■ **WORK REQUIRED**
In the records below, work out how many lines hold the word "theoretical". Report the number alone.

■ **RECORDS SHOWN**
..............................

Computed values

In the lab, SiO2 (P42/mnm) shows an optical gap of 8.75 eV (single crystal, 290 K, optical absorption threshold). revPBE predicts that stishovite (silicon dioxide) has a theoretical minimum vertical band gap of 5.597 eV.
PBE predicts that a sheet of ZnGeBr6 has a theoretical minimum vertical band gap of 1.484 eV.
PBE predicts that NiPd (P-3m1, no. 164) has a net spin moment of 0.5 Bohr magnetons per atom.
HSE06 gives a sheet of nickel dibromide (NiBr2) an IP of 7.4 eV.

..............................

■ **TASK OUTPUT**
2